IDK IDA is a Reykjavík-based Dane who’s just self released her debut album. Here, she talks us through it track by track. “‘The Bug’ is a highly personal album and I’ve played with the friction between the mechanic and organic,” she says. “I built webs with sixty tracks of digitally driven instruments and field recordings. I’ve found a lot of joy in being aware of my surroundings and recording things throughout the day.”
I was asked by the amazing artist Wiola Ujazdowska to create a soundscape for a performance about loss and longing. I recorded the whole thing in 20 minutes. I improvised three takes and only changed the recording a little. I just felt it. Longing is such a fundamental emotion, and my songs contain exactly this topic.
It shouldn’t be a secret: I’ve dealt with depression, anxiety and eating disorders for years. In the period I wrote this song I was obsessed with the idea of a human as a machine that has to function. If you’re broken, you’re unable to live the life you’re supposed to. But you also have a chance to plug your wires in a new system.
This song is about wishing for change when you’re holding yourself back. It feels like being split into two people. But which voice is the right one to listen to? Is one of them sane, is the other not? The track happened after I recorded a staircase at Roskilde. I would go to bed early and wake up before everyone else, suffering from anxiety. The song is built around the staircase beat, and my situation became something powerful.
I was inspired by an article about bees and how the chemistry of beeswax can change and make the bees go from living in order to chaos. It’s sort of a dystopia where they kill each other. We’re “doing time,” dealing with the codes of society, but just like with these bees, the chemistry changes, and ugly tendencies reveals themselves.
This is the first song I ever produced. I wrote it in a very boring class in art school. It’s about containing good, bad and ugly and having to accept that. A lot of the elements in the track are created from a men’s choir chanting. One sound source can become many things.

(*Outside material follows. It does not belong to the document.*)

["N", 0.3321, 0.0019, 0.0128], ["N", 0.1673, 0.1696, 0.0138], ["N", 0.3398, 0.5072, 0.0147], ["N", 0.4997, 0.8347, 0.0138], ["N", 0.4992, 0.3345, 0.0142], ["N", 0.6689, 0.6714, 0.0142], ["N", 0.8362, 0.0031, 0.0143], ["N", 0.6679, 0.1666, 0.0137], ["N", 0.83, 0.4977, 0.0143], ["N", 0.0026, 0.8335, 0.0133], ["N", 0.0024, 0.3388, 0.0143], ["Ga", 0.1668, 0.6666, 0.055], ["Ga", 0.3334, 0.0008, 0.0551], ["Ga", 0.1677, 0.1675, 0.0556], ["Ga", 0.3342, 0.5013, 0.0562], ["Ga", 0.4993, 0.8335, 0.0557], ["Ga", 0.4997, 0.3328, 0.0555], ["Ga", 0.6653, 0.6672, 0.0566], ["Ga", 0.8338, 0.001, 0.0559], ["Ga", 0.6669, 0.1666, 0.0554], ["Ga", 0.8326, 0.4974, 0.0564], ["Ga", 0.0024, 0.8351, 0.0562], ["Ga", 0.0, 0.3339, 0.0559], ["N", 0.0, 0.5, 0.0697], ["N", 0.1667, 0.8333, 0.0697], ["N", 0.0, 0.0, 0.0697], ["N", 0.1667, 0.3333, 0.0697], ["N", 0.3333, 0.6667, 0.0697], ["N", 0.3333, 0.1667, 0.0697], ["N", 0.5, 0.5, 0.0697], ["N", 0.6667, 0.8333, 0.0697], ["N", 0.5, 0.0, 0.0697], ["N", 0.6667, 0.3333, 0.0697], ["N", 0.8333, 0.6667, 0.0697], ["N", 0.8333, 0.1667, 0.0697], ["Ga", 0.0, 0.5, 0.1118], ["Ga", 0.1667, 0.8333, 0.1118], ["Ga", 0.0, 0.0, 0.1118], ["Ga", 0.1667, 0.3333, 0.1118], ["Ga", 0.3333, 0.6667, 0.1118], ["Ga", 0.3333, 0.1667, 0.1118], ["Ga", 0.5, 0.5, 0.1118], ["Ga", 0.6667, 0.8333, 0.1118], ["Ga", 0.5, 0.0, 0.1118], ["Ga", 0.6667, 0.3333, 0.1118], ["Ga", 0.8333, 0.6667, 0.1118], ["Ga", 0.8333, 0.1667, 0.1118], ["N", 0.1667, 0.6667, 0.1256], ["N", 0.3333, 1.0, 0.1256], ["N", 0.1667, 0.1667, 0.1256], ["N", 0.3333, 0.5, 0.1256], ["N", 0.5, 0.8333, 0.1256], ["N", 0.5, 0.3333, 0.1256], ["N", 0.6667, 0.6667, 0.1256], ["N", 0.8333, 1.0, 0.1256], ["N", 0.6667, 0.1667, 0.1256], ["N", 0.8333, 0.5, 0.1256], ["N", 0.0, 0.8333, 0.1256], ["N", 1.0, 0.3333, 0.1256], ["Ga", 0.1667, 0.6667, 0.1678], ["Ga", 0.3333, 1.0, 0.1678], ["Ga", 0.1667, 0.1667, 0.1678], ["Ga", 0.3333, 0.5, 0.1678], ["Ga", 0.5, 0.8333, 0.1678], ["Ga", 0.5, 0.3333, 0.1678], ["Ga", 0.6667, 0.6667, 0.1678], ["Ga", 0.8333, 1.0, 0.1678], ["Ga", 0.6667, 0.1667, 0.1678], ["Ga", 0.8333, 0.5, 0.1678], ["Ga", 0.0, 0.8333, 0.1678], ["Ga", 1.0, 0.3333, 0.1678], ["N", 0.0, 0.5, 0.1815], ["N", 0.1667, 0.8333, 0.1815], ["N", 0.0, 0.0, 0.1815], ["N", 0.1667, 0.3333, 0.1815], ["N", 0.3333, 0.6667, 0.1815], ["N", 0.3333, 0.1667, 0.1815], ["N", 0.5, 0.5, 0.1815], ["N", 0.6667, 0.8333, 0.1815], ["N", 0.5, 0.0, 0.1815], ["N", 0.6667, 0.3333, 0.1815], ["N", 0.8333, 0.6667, 0.1815], ["N", 0.8333, 0.1667, 0.1815], ["Ga", 0.0, 0.5, 0.2237], ["Ga", 0.1667, 0.8333, 0.2237], ["Ga", 0.0, 0.0, 0.2237], ["Ga", 0.1667, 0.3333, 0.2237], ["Ga", 0.3333, 0.6667, 0.2237], ["Ga", 0.3333, 0.1667, 0.2237], ["Ga", 0.5, 0.5, 0.2237], ["Ga", 0.6667, 0.8333, 0.2237], ["Ga", 0.5, 0.0, 0.2237], ["Ga", 0.6667, 0.3333, 0.2237], ["Ga", 0.8333, 0.6667, 0.2237], ["Ga", 0.8333, 0.1667, 0.2237], ["N", 0.1667, 0.6667, 0.2375], ["N", 0.3333, 1.0, 0.2375], ["N", 0.1667, 0.1667, 0.2375], ["N", 0.3333, 0.5, 0.2375], ["N", 0.5, 0.8333, 0.2375], ["N", 0.5, 0.3333, 0.2375], ["N", 0.6667, 0.6667, 0.2375], ["N", 0.8333, 1.0, 0.2375], ["N", 0.6667, 0.1667, 0.2375], ["N", 0.8333, 0.5, 0.2375], ["N", 0.0, 0.8333, 0.2375], ["N", 1.0, 0.3333, 0.2375], ["H", 0.3333, 1.0, 0.2594], ["H", 0.1667, 0.1667, 0.2594], ["H", 0.3333, 0.5, 0.2594], ["H", 0.5, 0.8333, 0.2594], ["H", 0.6667, 0.6667, 0.2594], ["H", 0.6667, 0.1667, 0.2594], ["H", 0.8333, 0.5, 0.2594], ["H", 0.0, 0.8333, 0.2594], ["H", 1.0, 0.3333, 0.2594], ["Y", 0.1821, 0.693, 0.6701], ["Zr", 0.8301, 0.5018, 0.6707], ["Zr", 0.3083, 0.8418, 0.8578], ["O", 0.7758, 0.1937, 0.8009], ["Y", 0.3385, 0.0139, 0.9333], ["O", 0.8266, 0.6383, 0.6446], ["Zr", 0.9803, 0.3357, 0.7809], ["Y", 0.521, 0.0274, 0.7992], ["Y", 0.5932, 0.5573, 0.7311], ["O", 0.6776, 0.4604, 0.7015], ["O", 0.1765, 0.8305, 0.958], ["O", 0.3957, 0.361, 0.7504], ["O", 0.2811, 0.6144, 0.7003], ["O", 0.2158, 0.8849, 0.6987], ["O", 0.026, 0.4819, 0.9012], ["N", 0.2228, 0.5179, 0.784], ["Zr", 0.6435, 0.1347, 0.6682], ["O", 0.2818, 0.8227, 0.9009], ["O", 0.2773, 0.1524, 0.7003], ["O", 0.7709, 0.5296, 0.8394], ["O", 0.0074, 0.0064, 0.9609], ["O", 0.6746, 0.8231, 0.6452], ["O", 0.8419, 0.6961, 0.7479], ["O", 0.6598, 0.7703, 0.7043], ["Zr", 0.7634, 0.3497, 0.8232], ["O", 0.5021, 0.6816, 0.7535], ["Y", 0.9238, 0.5844, 0.8767], ["O", 0.4412, 0.4612, 0.811], ["Zr", 0.1481, 0.6235, 0.8101], ["O", 0.447, 0.9045, 0.7356], ["O", 0.2787, 0.194, 0.8059], ["O", 0.1746, 0.3394, 0.6427], ["O", 0.1846, 0.3594, 0.9624], ["Zr", 0.6203, 0.8823, 0.7383], ["Y", 0.2774, 0.6656, 0.7441], ["O", 0.0639, 0.3296, 0.7407], ["Y", 0.511, 0.6719, 0.9357], ["O", 0.6895, 0.1647, 0.9102], ["Zr", 0.8763, 0.2016, 0.7206], ["O", 0.3395, 0.1774, 0.9589], ["O", 0.9761, 0.5077, 0.9599], ["Y", 0.8914, 0.955, 0.887], ["N", 0.8554, 0.0686, 0.8533], ["Y", 0.2307, 0.3095, 0.719], ["O", 0.1604, 0.851, 0.6428], ["O", 0.8121, 0.3012, 0.8603], ["O", 0.0781, 0.6685, 0.7508], ["Y", 0.4745, 0.3223, 0.6725], ["O", 0.5002, 0.9961, 0.9595], ["O", 0.9566, 0.8889, 0.802], ["Y", 0.0268, 0.3128, 0.8705], ["Y", 0.4757, 0.681, 0.8049], ["Y", 0.1767, 0.9685, 0.7979], ["N", 0.5164, 0.9806, 0.8468], ["Y", 0.5143, 0.3675, 0.9297], ["O", 0.8306, 0.3198, 0.7475], ["Zr", 0.2209, 0.3497, 0.8139], ["O", 0.5504, 0.2493, 0.8209], ["O", 0.5082, 0.0003, 0.6425], ["N", 0.8573, 0.1782, 0.9586], ["N", 0.7303, 0.4663, 0.9038], ["O", 0.6732, 0.7255, 0.8255], ["Y", 0.4698, 0.6401, 0.6698], ["O", 0.3243, 0.6774, 0.8377], ["Zr", 0.1578, 0.0011, 0.6672], ["Zr", 0.9975, 0.3107, 0.6573], ["O", 0.3931, 0.1778, 0.8996], ["Zr", 0.0427, 0.1858, 0.9458], ["O", 0.8624, 0.7522, 0.8802], ["Zr", 0.6886, 0.0765, 0.8708], ["O", 0.1725, 0.9669, 0.7493], ["O", 0.6862, 0.9226, 0.903], ["O", 0.6711, 0.4699, 0.7726], ["Zr", 0.4699, 0.317, 0.785], ["O", 0.0103, 0.1903, 0.6914], ["N", 0.6573, 0.3274, 0.9587], ["O", 0.711, 0.0241, 0.6962], ["O", 0.6595, 0.3159, 0.6459], ["O", 0.0612, 0.4049, 0.8274], ["N", 0.0029, 0.4971, 0.6469], ["O", 0.6111, 0.9002, 0.7861], ["O", 0.6656, 0.8504, 0.961], ["Zr", 0.6789, 0.0272, 0.9408], ["O", 0.4221, 0.4606, 0.6982], ["Zr", 0.3657, 0.0429, 0.7266], ["O", 0.3363, 0.6809, 0.6424], ["Y", 0.836, 0.0057, 0.8061], ["O", 0.3147, 0.1526, 0.6432], ["O", 0.095, 0.7009, 0.845], ["Zr", 0.8055, 0.3716, 0.9309], ["O", 0.4976, 0.5372, 0.9011], ["O", 0.8208, 0.143, 0.6419], ["O", 0.9895, 0.9959, 0.6443], ["O", 0.5217, 0.5234, 0.9617], ["O", 0.0381, 0.1983, 0.7944], ["Y", 0.6533, 0.5972, 0.869], ["Y", 0.1618, 0.6469, 0.9352], ["O", 0.9699, 0.9035, 0.6955], ["Zr", 0.0285, 0.8071, 0.7257], ["O", 0.8131, 0.0391, 0.7488], ["Y", 0.8088, 0.6711, 0.8025], ["O", 0.4989, 0.4928, 0.6433], ["O", 0.2531, 0.9879, 0.8445], ["O", 0.2868, 0.8343, 0.7969], ["O", 0.2189, 0.3006, 0.855], ["O", 0.4431, 0.1297, 0.7669], ["N", 0.9244, 0.4997, 0.7932], ["O", 0.9727, 0.6243, 0.7006], ["Y", 0.3595, 0.2009, 0.8555], ["O", 0.3373, 0.6653, 0.9588], ["Zr", 0.8652, 0.5147, 0.7508], ["Zr", 0.8184, 0.9311, 0.6746], ["O", 0.8389, 0.3068, 0.6874], ["O", 0.5183, 0.1518, 0.6971], ["O", 0.0302, 0.1662, 0.9039]]}, "definitions": "The barrier for holes is the channel's valence edge less the insulator's, and that for electrons is the insulator's conduction edge less the channel's. By our own rule, the glass's valence edge passes over one filled level for every 20 anions, which in oxides usually puts it 0.2 to 0.7 eV under the highest, and with nitrogen can put it further. Its conduction edge passes over up to as many empty levels that are spread over fewer than ten atoms.", "run_times": ["r²SCAN and HSE06 on the channel's crystal (4 atoms): 11 s on 16 vCPUs (Intel Xeon).", "melt, quench and vibrations of the glass with PET-MAD, 6 runs (96 atoms): 1,442 to 2,959 s each on 4 vCPUs (AMD EPYC).", "r²SCAN relaxation of the glass in the DFT code, 6 runs (96 atoms): 143 to 380 s each on 16 vCPUs (AMD EPYC, Intel Xeon).", "levels of the glass in the DFT code, once with HSE06 and twice with dielectric-dependent PBE0, 6 runs (96 atoms): 178 to 672 s each on 16 vCPUs (AMD EPYC, Intel Xeon).", "melt and quench of the insulator on the channel with PET-MAD, 10 runs (283 atoms): 654 to 1,534 s each on 16 vCPUs (AMD EPYC, Intel Xeon).", "r²SCAN relaxation of the stack in the DFT code, 10 runs (373 atoms): 397 to 1,052 s each on 16 vCPUs (AMD EPYC, Intel Xeon)."]}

The only song I ever wrote about love is a heartbroken one—someone broke my heart, and I couldn’t forget her. I was a sea creature on land. The song came to me in a beautiful valley in Vietnam. It’s the first track I started to produce when I arrived in Iceland, on the floor of Sveinbjörn Thorarensen’s studio space. Without his encouragement my creative adventure would have been way lonelier.
Game of Tag
This one is a take on a creepy future. When I wrote the song there were gloomy prospects of very bad political decisions being made. What amazes me is that we keep on crowning yet another fool.
I Want To
This song points towards the future, both in content and sound. 92% of this track is made from field recordings. I went to Reykjadalur with my friend and collaborator, Therese Precht Vadum. There’s a field with geothermal steam and a pumping mechanism that creates a clunking and hissing sound that I recorded by chance. I had had the idea for the song in my head. It had to be intimate, longing, powerful and yearning. But also optimistic.